Karrenbauer: Unstructured, structured, semi-structured, centrally structured. That's the true intent for it. It's really an abstraction layer between your applications and your data repositories and [works to] hook that all together.
Can you name some software vendors who specialize in EII?
Karrenbauer: I think that if you ask vendors, they'll tell you that they provide EII. But the reality is that it's kind of a mishmash of multiple vendors' solutions, and there are some spaces that haven't been addressed where we've had to fill in that gap. It's an industry [that] I think is untapped to this day. Vendors have gone at the problem by trying to do things like metadata routing. I've seen a couple of new entrants try to do something like that where you can index data in the different forms and search it very quickly. Well, that can solve a transactional-based problem. But if you're going to do a query, you can literally bring an enterprise to a grinding halt if you don't have a properly organized set of information. In EII, the traditional vendors that are trying to claim this space would be guys like Composite Software, which is a spin-off of Web Methods. You have Avaki, Metamatrix, and there is probably a whole laundry list. They're going at the same problem in different ways. Some are doing it based on performance. Others are doing it with richer metadata layers so that you have better traceability of data and how it's transformed. Others are going at it just by offering the sheer ability to type different types of data formats together.
How should a company go about choosing which approach is best for them?
Karrenbauer: The very beginning […] is deciding what is the problem of your particular business and what are you trying to solve, and then based on that, how to build the EII structure around it. The trick within ING is that we're faced with all levels of complexity because we have so many operating business units within the grand organization. There are different priorities, competing interests and different needs to try and solve. [You have to decide] how to balance all that stuff [and] there is no one encompassing technology that can do this. You've got to be pretty selective in how to go about this problem.
In your keynote next week, you plan to offer tips on how companies can tweak their architecture to speed up and simplify the process of analyzing disparate forms of data. Can you give an example of one way you accomplished this at ING?
Karrenbauer: If you think of a traditional data path, how data is moved in a traditional style within an organization, you tend to go from an area where you're extracting data from some source system and you getting it into a structured format that you can use. That first step is typically referred to as staging. Then from staging, you go into something like an information hub. When you go from there you're going into something like an operational data store. So, you're taking that common model, then you're trying to aggregate the data into one model.

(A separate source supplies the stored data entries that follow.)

Simulation summary

When the (Ti_Zr–Si_Zr) defect complex in baddeleyite (ZrO2) (C1-symmetric defect with net charge 0) is calculated with r2SCAN (remark: the structure may be metastable in r2SCAN), the mean distance from Si to 3 O neighbours (for the defect's Si) is 1.650 Å and the net spin moment is 0 μB.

First-principles data

[GGA-PBEsol] Ti3Pt2NiSi3(11-20) surface (space group P3m1), 6.1 Å thick: surface energy = 2.36 J/m²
Computed values

According to PET-OMat-S (machine-learned potential), MnCoNiTl (space group F-43m) has a shear modulus (Hill average) of 42.37 GPa, a Young's modulus (Hill average) of 113.5 GPa, an elastic constant C11 of 141.6 GPa, an elastic constant C12 of 106.3 GPa, an elastic constant C44 of 75.07 GPa and a Poisson's ratio (Hill average) of 0.340. According to vdW-DF2, Sc2Te2S (space group R-3m) has a shear modulus (Hill average) of 15.08 GPa, a Young's modulus (Hill average) of 38.21 GPa, an elastic constant C11 of 73.71 GPa, an elastic constant C12 of 23.18 GPa and an elastic constant C13 of 9.82 GPa. At the DFT-PBEsol level, BaS3 (barium trisulfide) (space group Cmcm) shows a shear modulus (Hill average) of 9.76 GPa, a Young's modulus (Hill average) of 25.73 GPa, a Poisson's ratio (Hill average) of 0.319, a longitudinal speed of sound in a polycrystal of 3.304 km/s and a transverse speed of sound in a polycrystal of 1.704 km/s. According to PET-MAD-S 1.6 (machine-learned potential), Y2GaTe (space group R-3m) has a shear modulus (Hill average) of 22.22 GPa, a Young's modulus (Hill average) of 59.11 GPa, an elastic constant C11 of 81.22 GPa, an elastic constant C12 of 42.29 GPa, an elastic constant C13 of 45.08 GPa and an elastic constant C33 of 97.51 GPa.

The difference in the architecture as we've rolled out EII is to use the information hub as an information router, or a logical router, in many regards. [It's not just an] intermediary point where you have a common model. It determines 'do I go directly to warehouse, do I go directly to an operational data store, or do I bypass those and go to an ODS?' It makes logical decisions like a gateway in terms of how it gets stored. So rather than have to take data and unnecessarily replicate it through this lifecycle, you apply all of your quality techniques in the information hub versus throughout the downstream cycles like you would see in traditional development models.
Can you name another way that vendors are going about the problem of accessing disparate forms of data?

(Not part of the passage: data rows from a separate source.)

Calculated properties

1. YCo2Ge2 in I4/mmm, As substituting for Ge, 1 in 10: optB86b-vdW (remark: doubtful: the average over energy may be far from the value at the Fermi level itself, and can even change the other way) N(E) within ~0.4 eV of E_F 0.699 states/eV per atom
2. ferroelectric LiNbO3 in R3c, (11-20) surface, 5.1 Å film: GGA-PBE ionisation energy 6.3 eV
3. tetragonal zinc tin antimonide in No. 122, (110) slab, 6.8 Å thick film: HSE theoretical direct band gap 0.815 eV [expt.: bulk ZnSnSb2 (I-42d): band gap = 0.4 eV]
4. monoclinic Pb3Sn2Ge3Te2Se6 in No. 8: rVV10 heat of formation -0.3 eV per atom
5. hexagonal Ru6ThLaB4 in No. 191: r²SCAN+SOC N(E) within ~0.4 eV of E_F 0.647 states/eV per atom, mixing energy relative to ThRu3B2 and LaRu3B2 in the P6/mmm structure -0.068 meV atom⁻¹
6. orthorhombic TaTiSi4 in No. 38, Ge_{Si} (site 4 of 4), dopant: Ge, 12.5%: DFT-LDA N(E) within ~0.4 eV of E_F 0.449 states/eV per atom
7. trigonal PtSTe in No. 164, Cl_{Te}, 1 out of 8: rev-vdW-DF2 N(E) within ~0.4 eV of E_F 0.391 states/eV per atom
8. ilmenite-type magnesium metastannate in No. 148: DFT-LDA atomic volume 11 Å³/atom
9. rhombohedral ordered In0.5Ga0.5S in No. 160: GGA-PBEsol m_h* (harmonic average over directions) 0.328 m_e
10. rhombohedral Sn4As3 in No. 166, (10-11) slab, 3.5 Å thick film: GGA-PBEsol work function Φ 4.4 eV
11. rhombohedral BiSbSeTe2 in No. 160: GLLB-SC theoretical direct band gap 0.238 eV
12. WMoSe2Te2 in P3m1, Bi substituting for Te (site 3 of 4), 1 in 12: rev-vdW-DF2 substitution energy 1.5 eV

Karrenbauer: Teradata Inc. does this thing with an active data warehouse where they have this one giant can that they load everything into and then they do some things with views off of that to change the [user's perspective]. That has its plusses and minuses too. It really all boils down to what are the fundamental requirements your organization is trying to build off of. At ING, the thing we're looking at most is what we call an adaptive architecture, so that you can reuse that technology in as many permutations as you can.